Apart from a February trade deficit that may ease pressure for the yuan to rise, the long-term return investors can reap from China’s economic expansion is falling, reducing potential gains in the currency, Liu Yuhui, director of the financial experimental-research office at the Chinese Academy of Social Sciences in Beijing, said in a telephone interview today.
Premier Wen Jiabao said yesterday that the yuan may be near an equilibrium value and that policy makers will allow greater two-way movement in the exchange rate. Wen earlier this month set China’s economic-growth target at 7.5 percent for 2012, below an 8 percent goal in place since 2005, as the nation shifts the focus of its expansion away from exports to domestic consumption.
“The possibility for the yuan to gain 5 to 6 percent a year has dropped significantly,” Liu said. The currency probably won’t maintain a fast pace of appreciation until a new economic model is “well established and generates stable returns,” he said. How long that takes “depends on how the reforms are carried out,” Liu said.
China’s economy grew 9.2 percent in 2011 after a 10.4 percent expansion in 2010. The yuan appreciated 4.7 percent against the dollar in 2011 and has dropped about 0.6 percent since the beginning of this year. It was little changed at 6.3328 per dollar at 1 p.m. in Shanghai.
At the same time, “it may also be difficult for investors such as hedge funds to bet on yuan depreciation in the near term,” Liu said. The People’s Bank of China can release funds from its $3 trillion of foreign-exchange reserves to meet any rise in demand for U.S. dollars and stabilize the yuan, he said.
The odds the Chinese government will keep offering “significant subsidies to boost the economy” are shrinking and its capability to do so is “increasingly limited,” Liu said.
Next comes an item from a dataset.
At the LAK ΔSCF on r²SCAN geometries level, a Ga atom (neighbours O at 1.80, 1.89 and 1.90 Å; H at 1.58 Å; nearest metal In at 3.05 Å; 1.58 Å from the defect) at an O vacancy holding one H (charge +1; as H on metal; the missing O was bonded to 1 In, 2 Ga and 1 Zn; nearest metals Ga at 1.7 Å, In at 2.5 Å, Ga at 2.6 Å, Zn at 2.7 Å and Ga at 3.4 Å) in a-InGaZnO4 at a low density of 5.53 g/cm³ (remark: not checked against measurements; a learned potential made the glass; without the cell's charged background, about 0.2 eV higher per unit of positive charge) shows a ΔE_B(Ga 2p) with respect to the pristine-film Ga average of -0.31 eV. According to ωB97X-D3(BJ), gaseous GeBr2I (name: dibromoiodogermyl radical) has a Ge–Br interatomic distance (central atom to ligand) of 2.297 angstrom, a distance between the germanium and iodine atoms of 2.488 angstrom, a bromine–germanium–bromine angle of 108 degrees and an angle between the Ge–Br and Ge–I bonds of 110 degrees. At the PBE0-D3(BJ)//ωB97X-D3(BJ) level, the electron-induced cleavage of a free In(OH)3 molecule into neutral In(OH)2, the OH⁺ fragment ion and 2 outgoing electrons (remark: not checked against measurements) shows a thermodynamic threshold energy at 0 K of 16.30 eV. At the ωB97M(2)//PBE0-D3(BJ) level, the gas-phase reaction Rh(tfac)3 + NH3 → Rh(NH2)(tfac)2 + Htfac (tfac: trifluoroacetylacetonato) (remark: not checked against measurements) shows a heat of reaction at 298 K (ΔH, negative if exothermic) of 164.4 kJ mol⁻¹. According to RPBE//rev-vdW-DF2, the reaction MoH2Cp2* → MoHCp2* + H* on Mo(110) precovered with 4.6 NH per nm² (surface cell area 1.75 nm²) has a barrier height from the adsorbed reactant to the transition state of 0.31 eV and an energy of the activated complex relative to the reactant in the gas phase of -1.23 eV. At the HSE06 ΔSCF level, an O atom (bonded to 2 Si at 1.63 to 1.64 Å with an angle of 139°; 2.6 Å from the defect's centre; 1.4 Å into the amorphous Si4O5N2 from the interface) at an O vacancy (charge 0; 1.3 Å into the amorphous Si4O5N2 from the interface) in a stack of Si4O5N2 layer on the (001) surface of silicon (remark: atoms' shifts narrowly missed their lab check; one small model of the interface) shows a XPS binding-energy shift of O 1s from the same atom's defect-free value of -0.28 eV. At the HSE06-D3(BJ)//r²SCAN+rVV10 level, the reaction AlCl3(NH3)* + 3 H* (on O) → Al vacancy holding 3 H + AlCl3(NH3)(g) at a top Al atom (originally bonded to 3 O) on amorphous Al2O3 at zero adsorbate coverage (1.11 nm² surface cell) (remark: not checked against measurements; a state may be metastable; one patch of a glass that a learned potential made) shows an energy change on desorption of the etch product of 2.57 eV. According to scalar-relativistic r²SCAN, a pair of neutral Cl and Rb atoms in vacuum (lowest state found, repulsive part of V(R), classical collision of moving Rb with stationary Cl, lab-frame projectile energy) (remark: not checked against measurements) has a nuclear contribution to the stopping cross section at 341 eV of 598 eV Å², a nuclear contribution to the stopping cross section at 1023 eV of 1040 eV Å², a nuclear contribution to the stopping cross section at 3411 eV of 1640 eV Å² and a nuclear contribution to the stopping cross section at 10233 eV of 2340 eV Å². According to RPBE//r²SCAN+rVV10, the ligand transfer O* + SO2Cl2 → O-SO2Cl* + Cl*, which hands Cl to a top Hf atom (originally bonded to 5 O) on amorphous HfO2 at zero adsorbate coverage (1.19 nm² surface cell) (remark: not checked against measurements; one patch of a glass that a learned potential made; this method's largest rise lies between other states) has an E_a from the adsorbed state of 0.39 eV, a transition-state energy relative to the separated reactants of 0.55 eV, an energy barrier for the back reaction of 1.93 eV and an overall barrier height, max(E_j − E_i) for state j after state i of 0.92 eV. According to HSE06//r²SCAN+rVV10, the (111) surface of cubic bixbyite In2O3, initially clean, following adsorption of 0.6 HF nm⁻² (1.78 nm² surface cell) has a highest occupied energy level of the slab with respect to vacuum of -7.07 eV and an E_LUMO − E_vac of the slab of -4.68 eV. According to HSE06-D3(BJ) on r²SCAN+rVV10 geometries, a bilayer of α-In2Se3-type In2S3 (fourfold side down) midway between AbBcA BaAcB and AbBcA CbBaC stacking (sites lettered from the bottom, anions in capitals) (remark: not checked against measurements; a layer's own planes slip at some shifts, so it may keep its form only by symmetry; sensitive to the layer spacing, which this method didn't relax) has an energy relative to AbBcA BaAcB stacking of 29.75 meV per unit cell. At the r²SCAN+rVV10 level, the reaction Ru(chd)(CO)3 → Ru(chd)(CO)2* + CO* (Ru(chd)(CO)3 = tricarbonyl(1,3-cyclohexadiene)ruthenium) at a full inhibitor layer of butanethiol (bound by BuSH → C4H9S* + ½ H2; 5.7 per nm²), less one molecule per cell, on clean (0001) surface of ruthenium (1.57 nm² supercell) (remark: not checked against measurements; other bonds change too; the inhibitors move aside, over an unknown barrier) shows a ΔE, separated reactants → adsorbed products of -1.44 eV. According to CCSD(T)//ωB97X-D3(BJ), the electron-induced cleavage of a free AlH(NH2)2 molecule into neutral AlH(NH2), the NH2⁺ fragment ion and 2 outgoing electrons (remark: not checked against measurements) has a thermodynamic threshold energy at 0 K of 15.74 eV. According to r²SCAN on HSE06 geometries, As_Si-Ge_Si in α-quartz silica (charge 0, spin 1/2, about C1 symmetry, nucleus: Ge with 4 O at 1.71 to 1.75 Å, part of the defect, 3.0 Å from the atom with the most spin) (remark: this charge is never the stable one; the isotropic part lacks core polarization) has an isotropic component of the germanium-73 hyperfine tensor of 8.67 MHz and a b(⁷³Ge) (hyperfine tensor with A∥ = a + 2b) of 0.36 MHz. According to PBEsol + Landauer transport, the Σ75 (7-51)[11-2] symmetric tilt grain boundary in CsCl-type RuAl (remark: the same calculation in r2SCAN missed its lab check on pure metals' clean boundaries; its magnetic state is unsure) has a RA product of 1.00 fΩ m², a 1 − T̄ (T̄ = mean electron transmission probability) of 57.7 % and a specific Landauer conductance (per unit area) of 0.5768 ×10¹⁵ S/m². According to LAK ΔSCF on r²SCAN geometries, an O atom (of a hydroxyl; neighbours Ga at 1.97 Å (which has 5 O), Ga at 2.14 Å (5 O), Ga at 2.16 Å (4 O); H at 1.001 Å; 1.0 Å from the defect) at interstitial H (charge -1; as a hydroxyl; nearest metals Ga at 2.6 Å, Ga at 2.6 Å, Ga at 2.8 Å, Ga at 2.8 Å and Ga at 2.9 Å) in amorphous Ga2O3 (remark: a learned potential made the glass; metals trap two of the electrons, and in HSE06 such forms are almost never as stable as charge +1; without the cell's charged background, about 0.2 eV higher per unit of positive charge) has a ΔE_B(O 1s) with respect to the pristine-film O average of 0.43 eV.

The government is targeting average economic growth of 7 percent a year during the so-called 12th five-year plan period, which covers 2011 through 2015. The goal has been routinely exceeded and growth reached 14 percent as recently as 2007, when the target was 8 percent, according to statistics bureau data.
The world’s second-largest economy had the biggest trade deficit in at least 22 years last month, the weakest January- February factory-production gain since 2009 and retail sales below the median economist estimate, government data showed March 9 and 10.